The scene is taken from the Odyssey. Ulysses has reached the island of Aeaea, home of the enchantress Circe. She has transformed his companions into swine and the hero visits her to retrieve his men. On his way to the sorceress's castle he has met Mercury who has warned him against Circe's magic and given him an antidote to her magic potion. Mercury also advises Ulysses to draw his sword and threaten Circe's life when she tries to transform him with her wand. Ulysses follows these instructions and the enchantress becomes enamoured of the one man able to resist her spells and charms. Ulysses then convinces her to restore his men to human form, and he and his entire crew spend a full year banqueting as Circe's pampered guests.
There are marked differences between the drawing and the picture in Piacenza. First of all, the composition is studied in reverse, a common studio practice in Bologna. The game of inversion is here pushed a degree further with the figure of Ulysses shown frontally, when, in the picture, the hero appears with his back turned. Conversely, Mercury is seen from the rear on the present sheet as on the canvas he is represented frontally. Similar inversions are applied to the figures of men transformed into swine in the foreground.
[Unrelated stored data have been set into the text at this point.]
First-principles data

GGA-PBEsol gives Ga<sub>3</sub>Cu<sub>3</sub>TiHf<sub>2</sub> in Amm2 a computed VBM–CBM gap of 0.00 eV.
HSE predicts that a Bi<sub>Sn</sub> center (site 1 of 2) in Si<sub>2</sub>GeSn in R3m (substituted fraction x = 1/8) has a computed widest band gap in the vicinity of the Fermi level of 0.305 eV and a computed HOMO-LUMO energy gap ΔE<sub>HL</sub> of 0.000 eV.
r2SCAN+SOC predicts that the GaIn<sub>2</sub>Sc<sub>2</sub>N<sub>5</sub> (1 0 0) surface in C2/m (9.2-Å-thick slab) has a surface energy of 2.74 J m-2.
r2SCAN+rVV10 gives a Sb<sub>Ir</sub> center in IrCs<sub>2</sub>ClBr<sub>5</sub> in I4mm (substituted fraction x = 1/4) a D(E) averaged from about 0.4 eV below to about 0.4 eV above E<sub>F</sub> of 0.503 states/eV per atom, a spin polarization P close to the Fermi level of -34.90 %, a M<sub>tot</sub> per cell of 2.019 μ_B and a largest local magnetic moment (spin contribution) of 0.404 μ_B.
TM gives ZrSnS4 in C2/c an average electron effective mass of 0.67 m_e.
HSE06+D3(BJ) gives a neutral In-on-Ga antisite (next to 1 In and 3 Se) in In2Ga2SeTe3 in P3m1 (32-atom cell, from the pure elements) (remark: doubtful: it includes the strain energy of another functional's geometry) an E<sub>form</sub> of -0.40 eV.
r2SCAN+D3(BJ) gives CaPS<sub>3</sub> in R-3 a computed VBM–CBM gap of 3.07 eV.
RS-DDH gives a neutral O vacancy (site 2 of 5) in Lu2AlNbO7 in Cm (33-atom cell) (remark: doubtful) a computed widest band gap in the vicinity of the Fermi level of 3.461 eV.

Simulation summary

With SOGGA, we obtain for Ir₂FeCd [Fm3̄m] an electronic density of states near the Fermi level (within about 0.2 eV) of 0.478 states/eV per atom, an average Fermi velocity of 4.505 10⁵ m/s, a spin polarisation near the Fermi level of 64.44 % and a maximum spin magnetic moment on a single atom of 3.169 Bohr magnetons.

Calculations on Pb₂IrLiO₆ [R3] with HISS yield a volume per atom of 11.9 Å^3/atom.

With SevenNet-0 (machine-learned potential), we obtain for Ti3Ir2NiIn2Si [Amm2] (Pm order with 30% unlike pairs) a volume per atom of 16.0 Å^3/atom.

Calculations on beta-Pt₃Nb (under 15 GPa) with HSE03 yield a calculated Eg of 0.00 eV.

With PET-OMat-S (machine-learned potential), we obtain for Zn₇W [I4/mmm] a K0 of 114 GPa.

Calculations on NiPdCoFe [P2/m] ((001) biaxial strain, ε = +0.5%) with GGA-PBEsol yield a volume per atom of 12.0 Å^3/atom.

With DFT-LDA, we obtain for TiZrHfTe₆ [Cm] (remark: doubtful: it includes the strain energy of another functional's geometry) a heat of formation of -0.79 eV/atom.

Calculations on SnK₂I₆ [P2₁/c] with GGA-PBEsol yield a volume per atom of 40.0 Å^3/atom.

With PET-OMat-S (machine-learned potential), we obtain for Mo2Ti3Hf2N7 [R3m] a lowest zone-center optical phonon frequency (negative if imaginary) of 68.32 cm-1.

Calculations on ZnMo₂O₄ [Fd3̄m] (under uniaxial strain of -1.5% in the [110] direction) with GGA-PBEsol yield a volume per atom of 10.8 Å^3/atom.

Calculations on ordered Sn₀.₂Ge₀.₈S₀.₄Te₀.₆ [Cm] with SevenNet-l3i5 (machine-learned potential) yield a lowest zone-center optical phonon frequency (negative if imaginary) of 36.80 cm-1.

Calculations on GaAlP2 [R3m] (on the lattice of GaAlAs2) with optB88-vdW yield a directionally averaged hole effective mass (harmonic mean) of 0.218 m_e.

First-principles data

| Formula | Symmetry | Method | r2SCAN resistivity of a square wire of width 8 nm at 300 K [μΩ-cm] |
|---|---|---|---|
| Y2BiPo | R-3m | r²SCAN | 55.3 |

Although there are some pentimenti (noticeable, for example, in the drapery hanging from the bed), the drawing's size, its highly finished quality as well as its technical virtuosity, and subtle but extensive use of white heightening may indicate that it was intended as an independent work. This hypothesis seems confirmed by the existence of a smaller (267 x 206 mm.) drawing in the Los Angeles County Museum (fig. 2) (B. Davis, Master Drawings in the Los Angeles County Museum of Art, Los Angeles, 1997, no. 37). Vivaciously executed in brown ink and dark grey wash over traces of black chalk it is a direct study for the picture with few differences.